- [Exercises]:
A. Using the text on fine-grained sedimentary rocks, explain in one to three sentences why these rocks are able to function as source rocks, seals, and unconventional reservoirs.
B. Decide whether each of these statements agrees with the text on fine-grained sedimentary rocks, answering yes or no and quoting the deciding words exactly: (i) Fine-grained sedimentary rocks occupy only a minor place in the stratigraphic record by volume. (ii) Fine-grained sedimentary rocks can act as hosts for rare earth elements. (iii) The traditional view that these rocks form via suspension settling in low-oxygen, quiet water environments has gone unchallenged.

- [Selected extract]:
# # # # #
Key words: fine-grained sedimentary rock; shale; mudstone; clay; shale oil; shale gas; lamellation; shale microfacies; classification scheme; fine-grained sedimentology

Cite this article

ZHU Rukai , SUN Longde , ZOU Caineng , CHEN Yang , MIAO Xue . Review of the classification and related terminology of fine-grained sedimentary rocks[J]. Petroleum Exploration and Development, 2026 , 53(1) : 61 -78 . DOI: 10.1016/S1876-3804(26)60675-1

Introduction

From a volumetric perspective, fine-grained sedimentary rocks occupy a significant position in the stratigraphic record. They contain rich sedimentary information, exhibit stable and continuous distribution, and can serve as a key medium for stratigraphic correlation and large-scale paleoenvironmental reconstruction [1-4]. Furthermore, fine-grained sedimentary rocks are often rich in organic matter and possess porosity and permeability, enabling them to function as source rocks, seals, and unconventional reservoirs. They are thus an indispensable component of petroleum systems [5], holding great significance for understanding hydrocarbon resource potential and formation mechanisms. They can also act as important hosts for rare earth elements and critical minerals [6-7].
The primary target intervals for shale oil and gas exploration and development are composed of fine-grained sedimentary rocks. Since the early 21st century, with the widespread application of hydraulic fracturing and horizontal drilling technologies, there has been a growing emphasis among researchers on evaluating the economic potential of fine-grained sedimentary reservoirs. Concurrently, the traditional view that fine-grained sedimentary rocks form via suspension settling in low-oxygen, quiet water environments has been challenged [8-10]. Fine-grained sedimentary rocks that appear undisturbed at hand-specimen scale may have been completely homogenized by bioturbation at the microscopic scale [11]. These findings have prompted a re-evaluation of the redox conditions during fine-grained deposition.
# # # # #
- [Material supplied]:

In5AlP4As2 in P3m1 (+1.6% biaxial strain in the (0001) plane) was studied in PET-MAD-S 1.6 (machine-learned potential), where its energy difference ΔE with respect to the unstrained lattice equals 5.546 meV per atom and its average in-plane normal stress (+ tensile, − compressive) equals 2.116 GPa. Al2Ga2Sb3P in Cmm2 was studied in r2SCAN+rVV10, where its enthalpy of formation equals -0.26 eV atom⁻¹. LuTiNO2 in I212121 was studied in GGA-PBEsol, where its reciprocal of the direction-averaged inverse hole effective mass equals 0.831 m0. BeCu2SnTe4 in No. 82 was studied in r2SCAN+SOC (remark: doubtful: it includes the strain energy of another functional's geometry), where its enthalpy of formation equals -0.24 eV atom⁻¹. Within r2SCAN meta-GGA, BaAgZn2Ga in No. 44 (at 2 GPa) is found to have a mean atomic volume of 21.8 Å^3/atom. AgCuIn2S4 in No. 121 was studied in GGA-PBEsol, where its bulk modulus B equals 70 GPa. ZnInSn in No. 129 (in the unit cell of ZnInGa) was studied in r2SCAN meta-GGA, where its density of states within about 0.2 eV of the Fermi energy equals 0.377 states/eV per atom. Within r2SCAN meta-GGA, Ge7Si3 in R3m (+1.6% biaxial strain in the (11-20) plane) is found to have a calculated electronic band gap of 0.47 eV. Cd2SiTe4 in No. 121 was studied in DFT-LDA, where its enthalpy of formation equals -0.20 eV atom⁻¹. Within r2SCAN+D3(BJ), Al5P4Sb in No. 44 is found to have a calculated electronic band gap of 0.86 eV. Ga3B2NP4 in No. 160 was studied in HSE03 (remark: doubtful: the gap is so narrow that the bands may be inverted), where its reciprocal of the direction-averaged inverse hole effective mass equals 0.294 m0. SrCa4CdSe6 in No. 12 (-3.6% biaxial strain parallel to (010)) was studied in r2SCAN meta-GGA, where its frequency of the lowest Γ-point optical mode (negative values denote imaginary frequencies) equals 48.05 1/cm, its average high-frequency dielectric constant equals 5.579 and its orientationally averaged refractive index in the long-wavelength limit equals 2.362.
# # # # #
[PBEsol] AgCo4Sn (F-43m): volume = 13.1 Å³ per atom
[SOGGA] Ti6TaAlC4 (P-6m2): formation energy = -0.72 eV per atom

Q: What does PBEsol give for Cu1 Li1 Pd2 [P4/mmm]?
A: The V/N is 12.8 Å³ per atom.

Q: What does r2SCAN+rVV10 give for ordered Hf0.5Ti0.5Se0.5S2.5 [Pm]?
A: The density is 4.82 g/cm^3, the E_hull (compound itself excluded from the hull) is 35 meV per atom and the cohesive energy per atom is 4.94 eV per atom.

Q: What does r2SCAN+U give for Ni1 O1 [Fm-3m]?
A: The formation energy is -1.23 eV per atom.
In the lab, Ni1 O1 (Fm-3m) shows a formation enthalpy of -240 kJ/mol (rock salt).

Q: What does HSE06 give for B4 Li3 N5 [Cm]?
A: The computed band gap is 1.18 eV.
# # # # #
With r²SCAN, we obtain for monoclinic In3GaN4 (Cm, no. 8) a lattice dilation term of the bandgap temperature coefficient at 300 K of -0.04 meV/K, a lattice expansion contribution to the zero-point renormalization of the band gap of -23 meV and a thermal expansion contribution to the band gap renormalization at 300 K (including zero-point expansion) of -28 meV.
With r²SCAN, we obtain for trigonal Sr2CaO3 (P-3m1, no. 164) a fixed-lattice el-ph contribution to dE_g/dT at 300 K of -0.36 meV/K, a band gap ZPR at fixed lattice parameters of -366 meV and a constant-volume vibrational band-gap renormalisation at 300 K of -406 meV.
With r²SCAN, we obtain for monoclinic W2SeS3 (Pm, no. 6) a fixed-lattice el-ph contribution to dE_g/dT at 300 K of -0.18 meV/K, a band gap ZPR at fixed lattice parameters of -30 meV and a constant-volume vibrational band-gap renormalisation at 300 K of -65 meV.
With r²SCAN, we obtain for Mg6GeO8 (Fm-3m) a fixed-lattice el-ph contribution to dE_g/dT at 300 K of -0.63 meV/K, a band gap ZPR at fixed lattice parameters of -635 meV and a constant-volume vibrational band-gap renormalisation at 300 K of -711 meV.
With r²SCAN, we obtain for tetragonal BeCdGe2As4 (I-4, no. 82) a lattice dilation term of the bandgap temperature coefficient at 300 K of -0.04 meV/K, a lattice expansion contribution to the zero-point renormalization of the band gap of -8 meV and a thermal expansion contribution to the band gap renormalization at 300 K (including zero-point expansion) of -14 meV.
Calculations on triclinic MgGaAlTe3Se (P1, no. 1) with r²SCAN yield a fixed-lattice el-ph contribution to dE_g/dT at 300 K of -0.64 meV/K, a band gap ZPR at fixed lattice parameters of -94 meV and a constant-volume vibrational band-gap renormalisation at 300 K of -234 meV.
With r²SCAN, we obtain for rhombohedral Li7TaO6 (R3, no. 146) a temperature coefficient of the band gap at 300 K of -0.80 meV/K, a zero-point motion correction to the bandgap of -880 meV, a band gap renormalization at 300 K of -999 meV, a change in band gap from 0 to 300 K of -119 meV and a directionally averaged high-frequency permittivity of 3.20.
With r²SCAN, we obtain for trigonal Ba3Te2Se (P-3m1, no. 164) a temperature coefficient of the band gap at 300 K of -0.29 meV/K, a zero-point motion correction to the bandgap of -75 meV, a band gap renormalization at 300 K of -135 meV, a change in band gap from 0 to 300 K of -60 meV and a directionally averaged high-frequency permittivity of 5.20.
# # # # #
- [Results in order]:
A. Fine-grained sedimentary rocks are often rich in organic matter and possess porosity and permeability. These properties enable them to function as source rocks, seals, and unconventional reservoirs.

B. (i) No: "occupy a significant position in the stratigraphic record". (ii) Yes: "They can also act as important hosts for rare earth elements and critical minerals". (iii) No: "has been challenged".